So really it all comes down to how do you sample within a triangle. This is easily enough done. A triangle is defined by 3 vertices. I'll call them P1, P2, P3.

  1. Pick ANY edge of the triangle. Generate a point (P4) that lies uniformly along that edge. Thus if P1 and P2 are the coordinates of the corresponding end points, then P will be a uniformly sampled point along that edge, if r has uniform distribution on the interval [0,1].

    P4 = (1-r)*P1 + r*P2

  2. Next, sample along the line segment between P3 and P4, but do so non-uniformly. If s is a uniform random number on the interval [0,1], then

    P5 = (1-sqrt(s))*P3 + sqrt(s)*P4

r and s are independent pseudo-random numbers of course.

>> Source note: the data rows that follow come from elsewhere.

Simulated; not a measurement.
{"subject": "a clean grain boundary", "material": "Rh (fcc)", "boundary": "Σ33 (441)[1-10] symmetric tilt boundary", "method": "Plane-wave PAW DFT in our DFT code, at 0 K, without vibrations or spin–orbit coupling. The cell is a periodic bicrystal of 74 atoms, with two equivalent boundaries about 12 Å apart. r²SCAN relaxed its atoms (to 0.01 eV/Å, from a shaken start in place of the program's test for saddles) and its third vector, with the other two held at r²SCAN's bulk lattice. The boundary's energy is the bicrystal's excess over the perfect crystal, on the same k-points in the plane. The work of separation is the energy to part one boundary into two faces in the same repeat, so it has no plastic work and no larger reconstruction. The faces are as the cut leaves them, and may keep part of the boundary. r²SCAN relaxed the faces on a coarser mesh, and their energy is on the bicrystal's. The values in PBEsol and RPBE are single points on r²SCAN's structures, scaled evenly to each method's own bulk volume. The bicrystal's mesh has 88 k-points, a Gaussian smearing of 0.15 eV is extrapolated to none, and the smooth cutoff's middle is 450 eV in r²SCAN, 450 eV in PBEsol and 450 eV in RPBE. The search for lower electronic states was on for these energies.", "search": "Potentials only proposed the structures. 5,279 trials, many with annealing, varied the grains' slide and the boundary's number of atoms, in repeats of up to 2 coincidence cells. Most ran on the learned potential NEP89, and the learned potential PET-MAD ranked the best. The first two searches, which were independent, ended on the same energy. r²SCAN relaxed 4 candidates, and this is the lowest that ended soundly, or the simplest within 0.003 J/m² plus 0.7% of it. The cut is the weakest that the potential found among 68 flat and wavy ones, with the two weakest compared in r²SCAN.", "lab_check": "This sort missed its lab check, of clean boundaries in metals. The median of three of our higher-energy boundaries stood for a polycrystal. The energies were measured hot, and ours are at 0 K. Works of separation are unchecked.", "our_tests": "These are of samples from all our crystals. Of 62 boundaries searched again, about three times as long and from other seeds, 4 fell by 3 to 5% in energy and no other by over 1%. In 30, grains 1.7 times as thick changed the energy by 1.3% on average (at most 6.5%), and the excess volume by 0.03 Å (10% of its mean). In 11 others, chosen for their strained grains, grains 1.8 times as thick raised r²SCAN's energy by 2 to 15%. Relaxing 13 again, with no symmetry and the program's own tolerances and test for saddles, left 12 within 0.5%, while one grain of the other transformed. On six, VASP's r²SCAN was within 3% of our DFT code's in the work of separation, and in the energy within 4%, or 0.003 J/m² for a twin of 0.02.", "doubts": ["Some of these results are doubtful; see the notes after them."], "geometry": {"relation": "The upper grain is the lower one turned by 180° about the boundary's normal.", "disorientation_deg": 20.1, "lower_grain's_directions": {"x": "[1-10]", "y": "[11-8]"}, "r²SCAN_lattice_constants_A": [3.801, 3.801, 3.801], "in_series": ["symmetric tilt about [1-10], at 159.9° (the tilt angle, which is 0° on (001))"]}, "boundary_energy_J_m2": {"r²SCAN": 1.396, "PBEsol": 1.522, "RPBE": 1.246}, "work_of_separation_J_m2": {"r²SCAN": 4.2, "PBEsol": 4.56, "RPBE": 3.32}, "agreement": "The methods agree on the sign of the boundary's energy, and span 20% of r²SCAN's value. The methods agree on the sign of the work of separation, and span 30% of r²SCAN's value.", "r²SCAN_form": {"about": "A bond joins atoms within 3.24 Å. An atom is disturbed if its nearest shells, of twelve or more atoms, lie, as a root mean square, over a tenth of the shortest bond from their places in either grain. A hole's radius is the distance from its middle to the nearest nucleus. Counts are for one boundary.", "excess_volume_A3_per_A2": 0.23, "repeat_in_coincidence_cells": 1, "repeat's_area_A2": 41.5, "the_boundary's_plane_is": "no mirror or glide plane", "disturbed_atoms_per_nm2": 48.2, "net_bonds_missing_per_nm2": 14.5, "bonds_cut_in_separation_per_nm2": 50.6, "shortest_distances_A": {"bicrystal": {"Rh–Rh": 2.4}, "bulk": {"Rh–Rh": 2.69}}, "roomiest_hole's_radius_A": {"bicrystal": 2.16, "bulk": 1.9}}, "r²SCAN_sites": {"about": "The 12 most disturbed of the boundary's unlike sites, and then the bulk's.", "columns": ["element", "height_over_the_boundary_A", "in_each_repeat", "bonds", "shortest_bond_A", "mean_bond_A", "voronoi_volume_A3", "bader_charge_e"], "rows": [["Rh", 0.57, 1, 11, 2.63, 2.71, 15.0, 0.01], ["Rh", -1.71, 1, 10, 2.48, 2.64, 14.4, 0.02], ["Rh", -1.0, 1, 10, 2.48, 2.62, 14.1, 0.0], ["Rh", 1.64, 1, 11, 2.4, 2.76, 15.2, 0.02], ["Rh", -0.51, 1, 12, 2.63, 2.69, 13.7, 0.04], ["Rh", 0.5, 1, 12, 2.61, 2.67, 13.5, -0.02], ["Rh", 1.07, 1, 12, 2.61, 2.73, 14.3, 0.01], ["Rh", 2.68, 1, 12, 2.68, 2.73, 14.3, 0.0], ["Rh", 3.7, 1, 10, 2.4, 2.62, 13.7, -0.02], ["Rh", -1.72, 1, 12, 2.63, 2.69, 13.7, -0.01], ["Rh", -3.84, 1, 11, 2.52, 2.63, 13.4, -0.03], ["Rh", 2.76, 1, 11, 2.59, 2.64, 13.7, -0.02], ["Rh", "bulk", null, 12, 2.69, 2.69, 13.7, 0.0]]}, "r²SCAN_other_forms": [{"repeat_in_coincidence_cells": 1, "boundary_energy_J_m2": 1.42, "excess_volume_A3_per_A2": 0.3}, {"repeat_in_coincidence_cells": 1, "boundary_energy_J_m2": 1.427, "excess_volume_A3_per_A2": 0.23}], "r²SCAN_structure": {"about": "The relaxed bicrystal, in Cartesian Å. One boundary lies at z = 12.47, and the other at about 0.", "cell": [[2.687, 0.0, 0.0], [0.0, 15.438, 0.0], [0.0, 0.0, 24.932]], "atoms": ["Rh 0.67 0.13 0.49", "Rh 0.67 9.27 0.50", "Rh 2.02 4.65 0.57", "Rh 0.67 11.88 1.07", "Rh 2.02 7.35 1.64", "Rh 2.02 2.11 1.74", "Rh 2.02 13.88 2.10", "Rh 2.02 10.03 2.68", "Rh 0.67 4.11 2.76", "Rh 0.67 0.44 3.27", "Rh 2.02 6.11 3.70", "Rh 0.67 12.15 3.71", "Rh 0.67 8.35 4.31", "Rh 2.02 2.47 4.39", "Rh 2.02 14.19 4.81", "Rh 2.02 10.48 5.33", "Rh 0.67 4.55 5.38", "Rh 0.67 0.82 5.95", "Rh 2.02 6.71 6.16", "Rh 0.67 12.53 6.41", "Rh 0.67 8.87 6.98", "Rh 2.02 2.91 7.03", "Rh 2.02 14.59 7.51", "Rh 2.02 10.93 8.04", "Rh 0.67 5.02 8.04", "Rh 0.67 1.20 8.61", "Rh 2.02 7.24 8.63", "Rh 0.67 12.98 9.12", "Rh 2.02 3.26 9.60", "Rh 0.67 9.27 9.66", "Rh 2.02 15.08 10.27", "Rh 2.02 11.27 10.74", "Rh 0.67 6.79 10.75", "Rh 0.67 4.41 11.46", "Rh 0.67 1.74 11.55", "Rh 0.67 13.31 11.72", "Rh 2.02 8.78 11.95", "Rh 2.02 15.31 12.96", "Rh 2.02 6.17 12.96", "Rh 0.67 10.79 13.03", "Rh 2.02 3.55 13.53", "Rh 0.67 8.09 14.11", "Rh 0.67 13.33 14.21", "Rh 0.67 1.56 14.57", "Rh 0.67 5.41 15.15", "Rh 2.02 11.33 15.22", "Rh 2.02 15.00 15.73", "Rh 0.67 9.33 16.17", "Rh 2.02 3.29 16.17", "Rh 2.02 7.09 16.78", "Rh 0.67 12.97 16.85", "Rh 0.67 1.25 17.28", "Rh 0.67 4.96 17.80", "Rh 2.02 10.89 17.85", "Rh 2.02 14.62 18.42", "Rh 0.67 8.73 18.63", "Rh 2.02 2.91 18.88", "Rh 2.02 6.57 19.45", "Rh 0.67 12.53 19.49", "Rh 0.67 0.85 19.98", "Rh 0.67 4.51 20.50", "Rh 2.02 10.42 20.50", "Rh 2.02 14.24 21.08", "Rh 0.67 8.20 21.09", "Rh 2.02 2.46 21.59", "Rh 0.67 12.18 22.07", "Rh 2.02 6.17 22.13", "Rh 0.67 0.35 22.73", "Rh 0.67 4.17 23.21", "Rh 2.02 8.64 23.22", "Rh 2.02 11.02 23.93", "Rh 2.02 13.70 24.02", "Rh 2.02 2.13 24.19", "Rh 0.67 6.66 24.42"]}, "notes_on_the_results": {"doubts": ["Few or none of the search's random starts led straight to this form, so a lower one may well exist.", "In r²SCAN, parting it into the crystal's plain relaxed faces would take 3.80 J/m², which is 9% less, but its cut left other faces.", "The grains are distorted even in their middles (an atom's neighbours lie up to 0.19 Å from their places), so the two boundaries interact. In our tests that often left such an energy a few per cent too low, and at most 15%.", "In r²SCAN the cleaved cell is spin-polarised."]}, "run_times": ["search for the boundary's low forms, on the learned potential NEP89 (in LAMMPS) and the learned potential PET-MAD, 4 runs: 741 to 1,025 s each on 16 vCPUs (AMD EPYC, Intel Xeon).", "r²SCAN relaxation of the bulk, in our DFT code (1 atoms): 15 s on 16 vCPUs (AMD EPYC).", "r²SCAN relaxation of one form of the boundary, with single points of it and of the perfect crystal, in our DFT code, 4 runs (72 to 82 atoms): 303 to 430 s each on 16 vCPUs (AMD EPYC).", "r²SCAN single points of the bicrystal and the perfect crystal, in our DFT code, 3 runs (72 to 82 atoms): 1,043 to 3,249 s each on 16 vCPUs (AMD EPYC).", "search for the weakest cut, on the learned potential PET-MAD (74 atoms): 112 s on 16 vCPUs (AMD EPYC).", "r²SCAN relaxation and single point of the cleaved cell, in our DFT code, 2 runs (74 atoms): 10,296 to 10,619 s each on 16 vCPUs (AMD EPYC).", "PBEsol relaxation of the bulk, in our DFT code (1 atoms): 12 s on 16 vCPUs (AMD EPYC).", "PBEsol single points of the bicrystal and the perfect crystal, in our DFT code (74 atoms): 1,554 s on 16 vCPUs (Intel Xeon).", "PBEsol single point of the cleaved cell, in our DFT code (74 atoms): 530 s on 16 vCPUs (AMD EPYC).", "RPBE relaxation of the bulk, in our DFT code (1 atoms): 13 s on 16 vCPUs (AMD EPYC).", "RPBE single points of the bicrystal and the perfect crystal, in our DFT code (74 atoms): 950 s on 16 vCPUs (Intel Xeon).", "RPBE single point of the cleaved cell, in our DFT code (74 atoms): 784 s on 16 vCPUs (Intel Xeon)."]}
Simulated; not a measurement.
{"film": "amorphous In–Ga–Zn oxide (In:Ga:Zn = 2:1:2)", "defect": "an oxygen vacancy", "method": "Plane-wave PAW DFT in VASP 6.6.1, with the potentials In_d, Ga_d_GW, Zn, O and H, at 450 eV, in a periodic amorphous cell of about 72 metal atoms, made self-consistent at the one k-point (¼, ¼, ¼). Each run begins with a rough one in PBEsol, which in a charged cell gives a BRMIX warning, as it starts from neutral atoms. Every run is a single point at a structure that r²SCAN relaxed in our DFT code, in a cell that a learned potential had quenched. A defect's structure is a minimum from a search about one site. It needn't be the lowest there, nor its charge the stable one. The cell has one defect for about 100 O, and a uniform background cancels any charge. Its O are matched to the perfect film's by the least movement, which also names any vacant site, and a distance from the defect is from the nearest of that site and its H. r²SCAN and LAK are meta-GGAs, and HSE06 is a screened hybrid. A hyperfine coupling, as ESR or ENDOR sees it, is between the cell's one unpaired electron and a nucleus, with the atoms at rest, scalar relativity and no spin–orbit coupling. It has an isotropic (Fermi contact) part and a dipolar one, and its principal values include both. The core's polarisation is included for O, and left out for the metals. The nuclear g-factors are 5.586 for ¹H, −0.758 for ¹⁷O, 1.231 for ¹¹⁵In, 1.344 for ⁶⁹Ga and 0.350 for ⁶⁷Zn, from PySCF's table. An atom's spin is that within its own sphere, so the atoms' spins add up to less than one, and H's small sphere holds only about 37% of a neutral H atom's. The spread is the share of the atoms over which the spin lies, by the participation ratio of their spins' sizes. The pattern's standard deviation is that in field of all the ESR lines together, resolved splittings included, from the couplings of all the cell's In, Ga and H, taken as those isotopes, over all directions, at a g of 2 and in a much greater field. It isn't one line's width, and where one nucleus gives most of it, ESR would see separate lines. In, Ga and Zn count as bonded to O within 2.65, 2.35 and 2.5 Å, and to H within 2.45, 2.2 and 2.25, and H to O within 1.3.", "film's_making": "The film is modelled by 7 cubic, periodic and stoichiometric cells of 161 atoms, with no surface and no hydrogen of their own. A learned potential cooled each from a melt, at 10 K/ps from 1,900 to 700 K, at no pressure. 1 more of this film's cells was dropped for beginning to crystallise. r²SCAN relaxed the cells to zero pressure, though a cube keeps a shear stress of about 1 GPa, and aged them: it put a vacancy (neutral, and +2) or a proton at each O, or a hydride beside each metal atom, relaxed, undid that and relaxed again, and kept any form that was over 0.04 eV lower with no O–O or metal–metal bond. A wider search can still find lower ones. A sputtered or ALD film isn't made so, and its structure may differ.", "known_errors": "Such a form is almost never the stable one, and many sites have none. Of our first 600, 99% lay over the mean of the two neighbouring charges in HSE06, and a neutral H atom by 1.7 to 3.0 eV. In eight small radicals in r²SCAN, each element's largest principal values were on average within 3% of those of PySCF with all electrons. In another, whose spin lies in a p orbital of O, r²SCAN's isotropic part there was 50% too large, and HSE06's 4%. At a Zn with spin in its d shell, the core's term that is left out can exceed the isotropic coupling. In six defects' cells in r²SCAN, four k-points moved the largest isotropic coupling by at most 3%, though in three the gap closed, so a larger cell, which wasn't tried, might not hold the electron so. LAK's and HSE06's values are at r²SCAN's structure, and would differ at their own. No second code has repeated a film.", "lab_check": "Against the largest principal values at ten nuclei, of interstitial Zn in ZnSe, H in CaF₂, muonium in MgO and the radicals ZnH, GaO and InO, HSE06's median miss was 5%, with eight within 30%, which passes our bars of 15% and three quarters. r²SCAN's was 5%, and LAK's 6%. But the only Ga and In among them, in GaO and InO, were 46 and 68% too small in HSE06, 30 and 44% in r²SCAN, and 10 and 12% in LAK. We found no measured coupling of a vacancy, or in a film.", "series": "Hyperfine couplings: oxygen vacancies in amorphous In–Ga–Zn oxide (In:Ga:Zn = 2:1:2)", "cell": {"name": "cell 7, site 113", "atoms_with_no_defect": "In28 Ga14 Zn28 O91", "side_Å": 12.69, "film's_density_g/cm³": 6.03}, "charge": "+1", "metals_about_the_vacant_site_in_the_perfect_film": "InGaZn", "atoms_within_4_Å_of_the_defect_or_described_below,_by_their_numbers_in_this_cell,_xyz_in_Å": "the vacant site: 0.00 0.00 0.00; Ga 41: 1.71 0.76 0.13; Zn 66: -0.61 1.34 -1.50; Zn 44: 0.42 -1.02 2.40; O 136: -1.59 -0.95 1.93; O 124: -2.38 0.92 -0.94; O 116: 2.12 -0.14 1.71; In 21: -1.50 -2.51 0.40; O 119: 2.64 0.20 -1.38; O 95: -0.01 0.50 -3.08; O 115: -0.12 -3.05 -1.20; O 113: 2.36 2.34 0.84; O 91: 0.16 -2.92 1.90; O 123: -1.79 2.91 1.15; Ga 36: -3.11 1.90 0.38; O 93: -3.23 -1.86 -0.65; Zn 67: 1.87 -2.90 -1.58; O 86: -0.83 3.29 -1.78; In 12: 1.97 0.79 -3.27; In 10: 4.72 -0.08 -1.47; In 20: -1.16 0.21 -4.80", "electrons": "one more than O²⁻, OH⁻, H⁻ and H₂ need", "energy_over_the_mean_of_the_two_neighbouring_charges'_forms_in_HSE06_in_dft,_which_is_positive_if_this_form_is_never_the_stable_one_eV": 0.6, "spin's_spread": {"r²SCAN": 0.044, "LAK": 0.045, "HSE06": 0.036}, "atom_with_the_most_spin_in_its_sphere": {"r²SCAN": "Ga 41", "LAK": "Ga 41", "HSE06": "Ga 41"}, "nuclei,_which_are_any_H_and_the_atoms_with_the_most_spin_or_contact_density": [{"nucleus": "⁶⁹Ga of atom 41", "neighbours": "O at 1.85, 1.85 and 1.87 Å; nearest metal Zn at 2.89 Å", "from_the_defect_Å": 1.87, "in_the_perfect_film": "O at 1.83, 1.86, 1.87 and 1.88 Å; nearest metal Zn at 2.98 Å", "moved_from_there_Å": 0.29, "spin_in_s,_p_and_d": {"r²SCAN": "0.083 0.106 0.009", "LAK": "0.085 0.102 0.008", "HSE06": "0.089 0.111 0.011"}, "isotropic_coupling_MHz": {"r²SCAN": 1576, "LAK": 1631, "HSE06": 1661}, "principal_values_MHz": {"r²SCAN": [1504, 1508, 1715], "LAK": [1557, 1560, 1777], "HSE06": [1585, 1590, 1807]}}, {"nucleus": "⁶⁷Zn of atom 66", "neighbours": "O at 1.89, 1.90 and 1.97 Å; nearest metal Ga at 2.89 Å", "from_the_defect_Å": 2.1, "in_the_perfect_film": "O at 1.92, 1.93, 1.98 and 2.05 Å; nearest metal Ga at 3.06 Å", "moved_from_there_Å": 0.19, "spin_in_s,_p_and_d": {"r²SCAN": "0.023 0.041 0.015", "LAK": "0.023 0.041 0.016", "HSE06": "0.026 0.043 0.012"}, "isotropic_coupling_MHz": {"r²SCAN": 102, "LAK": 94, "HSE06": 108}, "principal_values_MHz": {"r²SCAN": [91, 95, 120], "LAK": [83, 87, 113], "HSE06": [97, 100, 125]}}, {"nucleus": "¹⁷O of atom 119", "neighbours_(and_how_many_O_each_metal_has)": "Ga at 1.85 Å (3 O), In at 2.09 Å (4 O), In at 2.10 Å (6 O)", "from_the_defect_Å": 2.98, "in_the_perfect_film": "Ga at 1.86 Å (4 O), In at 2.09 Å (4 O), In at 2.10 Å (6 O)", "moved_from_there_Å": 0.09, "spin_in_s,_p_and_d": {"r²SCAN": "0.007 0.056 0.000", "LAK": "0.007 0.059 0.000", "HSE06": "0.007 0.054 0.000"}, "isotropic_coupling_MHz": {"r²SCAN": -61.1, "LAK": -63.3, "HSE06": -63.2}, "principal_values_MHz": {"r²SCAN": [-49.4, -50.2, -83.7], "LAK": [-52.3, -52.6, -85.1], "HSE06": [-51.5, -52.5, -85.6]}}, {"nucleus": "¹⁷O of atom 113", "neighbours_(and_how_many_O_each_metal_has)": "Ga at 1.85 Å (3 O), Ga at 1.88 Å (5 O), Zn at 2.11 Å (4 O), Zn at 2.14 Å (5 O)", "from_the_defect_Å": 3.43, "in_the_perfect_film": "Ga at 1.88 Å (4 O), Ga at 1.89 Å (5 O), Zn at 2.13 Å (4 O), Zn at 2.20 Å (5 O)", "moved_from_there_Å": 0.18, "spin_in_s,_p_and_d": {"r²SCAN": "0.004 0.054 0.000", "LAK": "0.004 0.058 0.000", "HSE06": "0.004 0.050 0.000"}, "isotropic_coupling_MHz": {"r²SCAN": -31.2, "LAK": -34.5, "HSE06": -31.6}, "principal_values_MHz": {"r²SCAN": [-20.0, -20.1, -53.7], "LAK": [-23.1, -23.5, -56.9], "HSE06": [-21.0, -21.2, -52.4]}}, {"nucleus": "¹¹⁵In of atom 10", "neighbours": "O at 2.10, 2.12, 2.13, 2.20, 2.21 and 2.60 Å; nearest metal Ga at 2.92 Å", "from_the_defect_Å": 4.95, "in_the_perfect_film": "O at 2.10, 2.12, 2.15, 2.21, 2.24 and 2.50 Å; nearest metal Ga at 2.91 Å", "moved_from_there_Å": 0.08, "spin_in_s,_p_and_d": {"r²SCAN": "0.004 0.005 0.002", "LAK": "0.003 0.005 0.002", "HSE06": "0.004 0.005 0.002"}, "isotropic_coupling_MHz": {"r²SCAN": 104, "LAK": 96, "HSE06": 99}, "principal_values_MHz": {"r²SCAN": [97, 97, 117], "LAK": [89, 89, 109], "HSE06": [93, 93, 112]}}, {"nucleus": "¹¹⁵In of atom 20", "neighbours": "O at 2.09, 2.14, 2.17, 2.18, 2.29 and 2.29 Å; nearest metal Ga at 3.10 Å", "from_the_defect_Å": 4.94, "in_the_perfect_film": "O at 2.07, 2.14, 2.18, 2.18, 2.25 and 2.28 Å; nearest metal Ga at 3.09 Å", "moved_from_there_Å": 0.05, "spin_in_s,_p_and_d": {"r²SCAN": "0.003 0.002 0.001", "LAK": "0.003 0.003 0.001", "HSE06": "0.003 0.002 0.001"}, "isotropic_coupling_MHz": {"r²SCAN": 75.2, "LAK": 69.7, "HSE06": 68.6}, "principal_values_MHz": {"r²SCAN": [71.9, 72.2, 81.5], "LAK": [66.2, 66.5, 76.2], "HSE06": [65.5, 65.8, 74.6]}}], "ESR_pattern's_standard_deviation_mT": {"whole": {"r²SCAN": 64.6, "LAK": 66.6, "HSE06": 67.7}, "without_the_nucleus_that_adds_most": {"r²SCAN": 13.9, "LAK": 13.0, "HSE06": 13.0}}, "run_times": ["r²SCAN single point with spin, and hyperfine couplings, in VASP (160 atoms): 2,276 s on 16 vCPUs (AMD EPYC).", "LAK single point with spin, and hyperfine couplings, in VASP (160 atoms): 4,010 s on 16 vCPUs (AMD EPYC).", "HSE06 single point with spin, and hyperfine couplings, in VASP (160 atoms): 3,485 s on 32 vCPUs (Intel Xeon)."]}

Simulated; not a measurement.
{"formula": "MgZnS2", "space_group": "P-4m2", "property": "electronic permittivity and Born charges", "method": {"name": "HSE06 perturbation theory, with the ions held, on the structure from r²SCAN", "program": "dft", "known_error": "In our tests of HSE06 on 19 crystals without moments, the electronic permittivity was typically 2% from the measured one, and at worst 35% too low."}, "notes": ["The indices and the reflectance, at normal incidence, hold well below the gap and above the vibrations, and the polarisability is by Clausius and Mossotti's relation. A single permittivity is a mean over directions, and the single index and the reflectance follow from the mean electronic permittivity. The principal indices are listed lowest first, and the birefringence is their spread.", "Tensors have x along a and y in the plane of a and b, and a Born tensor is that of the atom at its site's listed position, with a row for each direction of the field.", "The structure's stability wasn't tested in HSE06.", "The remaining notes are on the crystal's structure and ground state.", "The gap in r²SCAN is typically 20 to 30% too narrow, by our tests."], "values": {"electronic_permittivity": 4.4, "refractive_index": 2.1, "principal_refractive_indices": [2.081, 2.105, 2.105], "birefringence": 0.024, "reflectance_below_the_gap": 0.125, "electronic_polarisability_Å3_per_formula_unit": 10.7, "electronic_permittivity_tensor": [[4.43, 0, 0], [0, 4.43, 0], [0, 0, 4.33]], "born_charges_e": [{"site": "Mg", "mean": 1.93, "tensor": [[1.82, 0, 0], [0, 1.82, 0], [0, 0, 2.16]]}, {"site": "Zn", "mean": 1.99, "tensor": [[2.11, 0, 0], [0, 2.11, 0], [0, 0, 1.74]]}, {"site": "S", "mean": -1.96, "tensor": [[-2.18, 0, 0], [0, -1.75, 0], [0, 0, -1.95]]}]}, "structure": {"cell": {"a": 3.901, "c": 5.545}, "sites": [["Mg", "1a", 0, 0, 0], ["Zn", "1c", 0.5, 0.5, 0.5], ["S", "2g", 0, 0.5, 0.2626]], "relaxed_in": "r²SCAN", "starting_structure": "a calculated one from the Materials Project"}, "ground_state": {"method": "r²SCAN", "program": "dft", "energy_above_hull_meV_per_atom": 31, "magnetic_order": "none"}, "run_times": {"this_property": ["HSE06 single point (4 atoms, 36 k-points): 5 s on 16 vCPUs (AMD EPYC).", "HSE06 DFPT permittivity and Born charges with their ground state (4 atoms, 36 k-points, 384-point k-mesh for the field's response in a reduced basis, 600-point k-mesh for the sum of the electric susceptibility, 3×3×3 k-mesh for the exact exchange in that response): 3.4 min on 16 vCPUs (AMD EPYC).", "Together these used 56 vCPU-minutes."]}}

0.3579], ["Al", 0.0345, 0.5612, 0.3638], ["O", 0.1632, 0.0328, 0.3781], ["Nb", 0.0396, 0.3961, 0.2782], ["O", 0.1221, 0.4628, 0.3529], ["O", 0.8405, 0.6646, 0.8008], ["O", 0.2999, 0.5343, 0.877], ["Al", 0.7149, 0.617, 0.6462], ["O", 0.8024, 0.2563, 0.6938], ["O", 0.8905, 0.1645, 0.7742], ["Nb", 0.9511, 0.8479, 0.828], ["O", 0.42, 0.4475, 0.4695], ["Nb", 0.5643, 0.8116, 0.6684], ["O", 0.0735, 0.304, 0.5448], ["O", 0.0418, 0.0409, 0.5851], ["O", 0.8915, 0.0957, 0.4645], ["O", 0.4841, 0.4205, 0.2641], ["O", 0.1567, 0.3254, 0.4422], ["O", 0.688, 0.3635, 0.8481], ["O", 0.6319, 0.9568, 0.3993], ["O", 0.2058, 0.6736, 0.5979], ["Al", 0.7812, 0.763, 0.4685], ["Nb", 0.2554, 0.0993, 0.8121], ["Al", 0.5539, 0.8165, 0.2667], ["O", 0.2441, 0.8844, 0.4545], ["O", 0.082, 0.4992, 0.6944], ["O", 0.2422, 0.4368, 0.6265], ["Al", 0.6385, 0.5934, 0.2716], ["O", 0.6363, 0.6961, 0.6815], ["Al", 0.7093, 0.998, 0.4595], ["O", 0.1575, 0.5405, 0.2379], ["O", 0.3789, 0.7162, 0.7008], ["O", 0.8887, 0.2331, 0.2501], ["O", 0.9933, 0.1749, 0.6524], ["Al", 0.5877, 0.173, 0.8316], ["O", 0.3172, 0.2946, 0.5637], ["H", 0.3516, 0.8318, 0.2635], ["H", 0.7926, 0.657, 0.1995], ["H", 0.7333, 0.8318, 0.2122], ["H", 0.2564, 0.6386, 0.241], ["H", 0.8789, 0.926, 0.9127], ["H", 0.2872, 0.6137, 0.8815], ["H", 0.7536, 0.3833, 0.8753], ["H", 0.3958, 0.3714, 0.8417]]}, "definitions": "The barrier for holes is the channel's valence edge less the insulator's, and that for electrons is the insulator's conduction edge less the channel's. By our own rule, the glass's valence edge passes over one filled level for every 20 anions, which in oxides usually puts it 0.2 to 0.7 eV under the highest, and with nitrogen can put it further. Its conduction edge passes over up to as many empty levels that are spread over fewer than ten atoms.", "run_times": ["r²SCAN and HSE06 on the channel in our DFT code, 2 runs (3 to 12 atoms): 22 to 28 s each on 16 vCPUs (AMD EPYC, Intel Xeon).", "melt, quench and vibrations of the glass with PET-MAD, 6 runs (108 atoms): 1,263 to 2,820 s each on 4 vCPUs (AMD EPYC, Intel Xeon).", "r²SCAN relaxation of the glass in our DFT code, 6 runs (108 atoms): 169 to 514 s each on 16 vCPUs (AMD EPYC, Intel Xeon).", "levels of the glass in our DFT code, once with HSE06 and twice with dielectric-dependent PBE0, 6 runs (108 atoms): 266 to 486 s each on 16 vCPUs (AMD EPYC, Intel Xeon).", "melt and quench of the film with PET-MAD, 16 runs (132 atoms): 2,175 to 5,385 s each on 4 vCPUs (AMD EPYC).", "relaxation of the sheet on the film with PET-MAD and D3, 16 runs (168 atoms): 297 to 723 s each on 4 vCPUs (AMD EPYC, Intel Xeon).", "r²SCAN+rVV10 relaxation of the stack in our DFT code, 16 runs (168 atoms): 68 to 136 s each on 16 vCPUs (AMD EPYC, Intel Xeon)."]}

Then P5 will be randomly sampled, uniform over the triangle.

The nice thing is it needs no rejection scheme to implement, so long, thin polygons are not a problem. And for each sample, the cost is only in the need to generate three random numbers per event. Since ear clipping is rather simply done and an efficient task, the sampling will be efficient, even for nasty looking polygons or non-convex polygons.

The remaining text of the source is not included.